Greens to push for Ainu say in Shiretoko future


Staff writer

KYOTO -- Green Party politicians, activists, and human rights and environmental groups agreed Saturday to pressure Asian governments and the United Nations to ensure that Japan works closer with Hokkaido's Ainu community, particularly in the Shiretoko Peninsula region.

At the second day of the Asia Pacific Greens Kyoto, representatives from indigenous groups in Australia, Fiji and Japan's Ainu community called for increased participation of Ainu in the management and preservation of the Shiretoko Peninsula in northeastern Hokkaido.

The Japanese government is seeking World Heritage Status from UNESCO for the area.

"The government talks about the need for 'nature guides' in Shiretoko. But what is really needed are 'nature guards,' " said Yuki Koji, an Ainu representative from the Utari Foundation, a nongovernmental organization that promotes Ainu culture. "Too often, in environmental planning, the needs of human beings come first and the needs of nature are second. It should be the other way around."

Koji said the Shiretoko bid was planned and carried out with virtually no active participation of Hokkaido's Ainu communities.
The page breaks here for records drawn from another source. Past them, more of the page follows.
Computed values

Formula	Symmetry	Case	Theory	ΔE$_{f}$ [eV atom⁻¹]	expt.
Ti2FeRh	Fm-3m	-	WC	-0.58	-
Y$_{2}$Ni$_{2}$Cu$_{2}$ZnCd	Pc	(2,2) superlattice	r²SCAN	-0.25	-
Zr2Al3	Fdd2	-	GGA-PBEsol	-0.53	formation enthalpy -298 kJ/mol (orthorhombic Al3Zr2 type (oF40), 298 K, solution calorimetry in liquid Al)
B2 PtAl	Pm$\bar{3}$m	-	SCAN	-1.18	PtAl (P213): formation enthalpy -47.95 kcal/mol (298 K)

Crystal  Space group  System  Theory  Density of states within about 0.4 eV of the Fermi level [states/eV per atom]
Mo5Ag2  I4/mmm  neutral Mo-on-Ag antisite, 35-atom cell  AM05  0.762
First-principles data

Formula	Symmetry	Theory	Result
Ga4RhNiSr2	No. 38	DFT (r2SCAN)	unscreened Drude plasma energy 4.11 eV; lowest of the three principal unscreened plasma energies 3.15 eV; lowest plasmon frequency 12.81 eV; −Re(ε)/Im(ε) at a wavelength of 633 nm 0.63; solar-weighted absorptance of an optically thick sample 40 %; daylight transmission at 10 nm thickness 45 %
ZnTaTi2	No. 123	DFT (r2SCAN)	unscreened Drude plasma energy 4.63 eV; lowest of the three principal unscreened plasma energies 3.36 eV; lowest plasmon frequency 17.19 eV; solar-weighted absorptance of an optically thick sample 41 %; daylight transmission at 10 nm thickness 24 %; width of the photon-energy range with hyperbolic dispersion 0.00 eV
Pt2PTe2	P63/mmc	r2SCAN+rVV10	unscreened Drude plasma energy 4.19 eV; lowest plasmon frequency 19.19 eV; −Re(ε)/Im(ε) at a wavelength of 633 nm 0.15; solar-weighted absorptance of an optically thick sample 37 %; daylight transmission at 10 nm thickness 22 %; width of the photon-energy range with hyperbolic dispersion 0.00 eV
RhCuGa4	I41/amd	DFT (r2SCAN)	unscreened Drude plasma energy 6.88 eV; lowest of the three principal unscreened plasma energies 6.61 eV; lowest plasmon frequency 14.97 eV; −Re(ε)/Im(ε) at a wavelength of 633 nm 1.1; solar-weighted absorptance of an optically thick sample 25 %; daylight transmission at 10 nm thickness 32 %
La4Sb2AsTe	No. 10	r2SCAN+rVV10	unscreened Drude plasma energy 3.11 eV; lowest of the three principal unscreened plasma energies 3.05 eV; lowest plasmon frequency 0.90 eV; spectral width of the transmission window above the plasmon 0.26 eV; solar-weighted absorptance of an optically thick sample 65 %; daylight transmission at 10 nm thickness 43 %
Ga4Pd8Ca	No. 139	DFT (r2SCAN)	unscreened Drude plasma energy 4.33 eV; lowest of the three principal unscreened plasma energies 4.24 eV; −Re(ε)/Im(ε) at a wavelength of 633 nm 0.42; solar-weighted absorptance of an optically thick sample 35 %; daylight transmission at 10 nm thickness 28 %; width of the photon-energy range with hyperbolic dispersion 0.00 eV
AlAg2SrSi	No. 44	DFT (r2SCAN)	unscreened Drude plasma energy 4.71 eV; lowest of the three principal unscreened plasma energies 3.90 eV; lowest plasmon frequency 11.75 eV; solar-weighted absorptance of an optically thick sample 48 %; daylight transmission at 10 nm thickness 27 %; width of the photon-energy range with hyperbolic dispersion 0.08 eV
BiSbAs	No. 12	r2SCAN+rVV10	unscreened Drude plasma energy 2.22 eV; lowest of the three principal unscreened plasma energies 2.11 eV; lowest plasmon frequency 15.62 eV; solar-weighted absorptance of an optically thick sample 37 %; daylight transmission at 10 nm thickness 12 %; width of the photon-energy range with hyperbolic dispersion 0.00 eV
AuBa	No. 221	DFT (r2SCAN)	unscreened Drude plasma energy 5.41 eV; lowest plasmon frequency 2.77 eV; spectral width of the transmission window above the plasmon 0.00 eV; −Re(ε)/Im(ε) at a wavelength of 633 nm 0.29; solar-weighted absorptance of an optically thick sample 47 %; daylight transmission at 10 nm thickness 54 %
SnZnSc	No. 194	DFT (r2SCAN)	unscreened Drude plasma energy 2.33 eV; lowest of the three principal unscreened plasma energies 2.03 eV; lowest plasmon frequency 14.04 eV; solar-weighted absorptance of an optically thick sample 46 %; daylight transmission at 10 nm thickness 21 %; width of the photon-energy range with hyperbolic dispersion 0.00 eV
InZnAg2Mg	No. 156	DFT (r2SCAN)	unscreened Drude plasma energy 6.76 eV; lowest of the three principal unscreened plasma energies 6.70 eV; lowest plasmon frequency 9.39 eV; solar-weighted absorptance of an optically thick sample 34 %; daylight transmission at 10 nm thickness 14 %; width of the photon-energy range with hyperbolic dispersion 0.00 eV
Ti5CoZn4	P4/mmm	DFT (r2SCAN)	unscreened Drude plasma energy 2.93 eV; lowest of the three principal unscreened plasma energies 1.55 eV; lowest plasmon frequency 14.87 eV; solar-weighted absorptance of an optically thick sample 46 %; daylight transmission at 10 nm thickness 24 %; width of the photon-energy range with hyperbolic dispersion 0.00 eV
Zn2Pd2Y	No. 139	DFT (r2SCAN)	unscreened Drude plasma energy 5.76 eV; lowest of the three principal unscreened plasma energies 5.33 eV; lowest plasmon frequency 10.16 eV; −Re(ε)/Im(ε) at a wavelength of 633 nm 1.2; solar-weighted absorptance of an optically thick sample 29 %; daylight transmission at 10 nm thickness 41 %
Ag2RbBr4	No. 131	r2SCAN+rVV10	unscreened Drude plasma energy 1.92 eV; lowest of the three principal unscreened plasma energies 0.05 eV; lowest plasmon frequency 1.13 eV; spectral width of the transmission window above the plasmon 0.51 eV; −Re(ε)/Im(ε) at a wavelength of 633 nm 0.04; solar-weighted absorptance of an optically thick sample 80 %
IrFe8	No. 139	DFT (r2SCAN)	unscreened Drude plasma energy 5.29 eV; lowest of the three principal unscreened plasma energies 5.14 eV; lowest plasmon frequency 15.87 eV; −Re(ε)/Im(ε) at a wavelength of 633 nm 0.09; solar-weighted absorptance of an optically thick sample 39 %; daylight transmission at 10 nm thickness 23 %
Sn4In4Mg3	No. 12	DFT (r2SCAN)	unscreened Drude plasma energy 6.52 eV; lowest of the three principal unscreened plasma energies 5.49 eV; lowest plasmon frequency 12.22 eV; −Re(ε)/Im(ε) at a wavelength of 633 nm 1.6; solar-weighted absorptance of an optically thick sample 17 %; daylight transmission at 10 nm thickness 17 %
Sn4CuRh3Ca2	No. 115	DFT (r2SCAN)	unscreened Drude plasma energy 4.36 eV; lowest of the three principal unscreened plasma energies 3.14 eV; lowest plasmon frequency 12.34 eV; −Re(ε)/Im(ε) at a wavelength of 633 nm 0.70; solar-weighted absorptance of an optically thick sample 34 %; daylight transmission at 10 nm thickness 43 %
V3RbF9	No. 191	r2SCAN+U	unscreened Drude plasma energy 1.16 eV; lowest of the three principal unscreened plasma energies 0.65 eV; lowest plasmon frequency 1.16 eV; interband absorption edge 5.45 eV; spectral width of the transmission window above the plasmon 4.29 eV; solar-weighted absorptance of an optically thick sample 91 %
HgPd2Ca2	No. 71	DFT (r2SCAN)	unscreened Drude plasma energy 5.23 eV; lowest of the three principal unscreened plasma energies 4.50 eV; lowest plasmon frequency 9.44 eV; −Re(ε)/Im(ε) at a wavelength of 633 nm 0.45; solar-weighted absorptance of an optically thick sample 40 %; daylight transmission at 10 nm thickness 41 %
GaIn3Pt2Sc2	No. 8	DFT (r2SCAN)	unscreened Drude plasma energy 3.81 eV; lowest of the three principal unscreened plasma energies 3.15 eV; lowest plasmon frequency 13.04 eV; −Re(ε)/Im(ε) at a wavelength of 633 nm 0.02; solar-weighted absorptance of an optically thick sample 44 %; daylight transmission at 10 nm thickness 24 %
Sn4Zn2Li3	No. 194	DFT (r2SCAN)	unscreened Drude plasma energy 3.24 eV; lowest of the three principal unscreened plasma energies 2.61 eV; lowest plasmon frequency 13.00 eV; solar-weighted absorptance of an optically thick sample 51 %; daylight transmission at 10 nm thickness 19 %; width of the photon-energy range with hyperbolic dispersion 0.00 eV
ZnSc2N	No. 63	DFT (r2SCAN)	unscreened Drude plasma energy 2.91 eV; lowest of the three principal unscreened plasma energies 1.37 eV; lowest plasmon frequency 13.25 eV; solar-weighted absorptance of an optically thick sample 50 %; daylight transmission at 10 nm thickness 36 %; width of the photon-energy range with hyperbolic dispersion 0.00 eV
LaYGa2	Fm-3m	DFT (r2SCAN)	unscreened Drude plasma energy 4.10 eV; lowest plasmon frequency 11.35 eV; interband absorption edge 0.36 eV; −Re(ε)/Im(ε) at a wavelength of 633 nm 0.25; solar-weighted absorptance of an optically thick sample 38 %; daylight transmission at 10 nm thickness 17 %
NbCuAl	I4mm	DFT (r2SCAN)	unscreened Drude plasma energy 4.64 eV; lowest of the three principal unscreened plasma energies 2.57 eV; lowest plasmon frequency 17.62 eV; solar-weighted absorptance of an optically thick sample 43 %; daylight transmission at 10 nm thickness 25 %; width of the photon-energy range with hyperbolic dispersion 0.09 eV
MgSr2BaO	No. 123	r2SCAN+rVV10	unscreened Drude plasma energy 2.72 eV; lowest of the three principal unscreened plasma energies 2.64 eV; lowest plasmon frequency 5.89 eV; −Re(ε)/Im(ε) at a wavelength of 633 nm 0.06; solar-weighted absorptance of an optically thick sample 52 %; daylight transmission at 10 nm thickness 51 %
SnRu5Ta2B2	No. 127	DFT (r2SCAN)	unscreened Drude plasma energy 2.98 eV; lowest of the three principal unscreened plasma energies 1.46 eV; solar-weighted absorptance of an optically thick sample 49 %; daylight transmission at 10 nm thickness 17 %; width of the photon-energy range with hyperbolic dispersion 0.00 eV; ⟨ε2^inter⟩ (800–2500 nm) 15
Al2Mg9La	No. 141	DFT (r2SCAN)	unscreened Drude plasma energy 2.88 eV; lowest of the three principal unscreened plasma energies 2.72 eV; lowest plasmon frequency 11.31 eV; −Re(ε)/Im(ε) at a wavelength of 633 nm 0.75; solar-weighted absorptance of an optically thick sample 26 %; daylight transmission at 10 nm thickness 17 %
SnNbHfC	No. 186	DFT (r2SCAN)	unscreened Drude plasma energy 5.01 eV; lowest of the three principal unscreened plasma energies 3.20 eV; lowest plasmon frequency 17.35 eV; solar-weighted absorptance of an optically thick sample 44 %; daylight transmission at 10 nm thickness 27 %; width of the photon-energy range with hyperbolic dispersion 0.00 eV
Al2InTi3	No. 123	DFT (r2SCAN)	unscreened Drude plasma energy 4.24 eV; lowest of the three principal unscreened plasma energies 2.41 eV; lowest plasmon frequency 15.71 eV; solar-weighted absorptance of an optically thick sample 45 %; daylight transmission at 10 nm thickness 27 %; width of the photon-energy range with hyperbolic dispersion 0.00 eV
Zn3Ba2Si4	No. 12	DFT (r2SCAN)	unscreened Drude plasma energy 2.19 eV; lowest of the three principal unscreened plasma energies 1.63 eV; lowest plasmon frequency 12.57 eV; solar-weighted absorptance of an optically thick sample 48 %; daylight transmission at 10 nm thickness 23 %; width of the photon-energy range with hyperbolic dispersion 0.00 eV
Ga2CuHf	No. 63	DFT (r2SCAN)	unscreened Drude plasma energy 3.87 eV; lowest of the three principal unscreened plasma energies 3.61 eV; lowest plasmon frequency 14.90 eV; solar-weighted absorptance of an optically thick sample 46 %; daylight transmission at 10 nm thickness 24 %; width of the photon-energy range with hyperbolic dispersion 0.00 eV
Pt2HfMg3	No. 26	DFT (r2SCAN)	unscreened Drude plasma energy 3.86 eV; lowest of the three principal unscreened plasma energies 2.84 eV; lowest plasmon frequency 12.92 eV; −Re(ε)/Im(ε) at a wavelength of 633 nm 0.40; solar-weighted absorptance of an optically thick sample 36 %; daylight transmission at 10 nm thickness 27 %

He expressed hope that if it becomes a World Heritage site, Ainu would serve not only as guides but also as cultural ambassadors.

Following his presentation, participants agreed to seek, through Green Party politicians and NGOs in the Asia Pacific region, international pressure on Japan to recognize the rights of the Ainu in Shiretoko and to include Ainu communities in the maintenance and preservation of Shiretoko.

"The Ainu are a part of the land, and we at this conference have an obligation to ensure that they are included in the Shiretoko bid process," said Monica Morgan, an aboriginal representative from the Yorta Yorta people in southeastern Australia.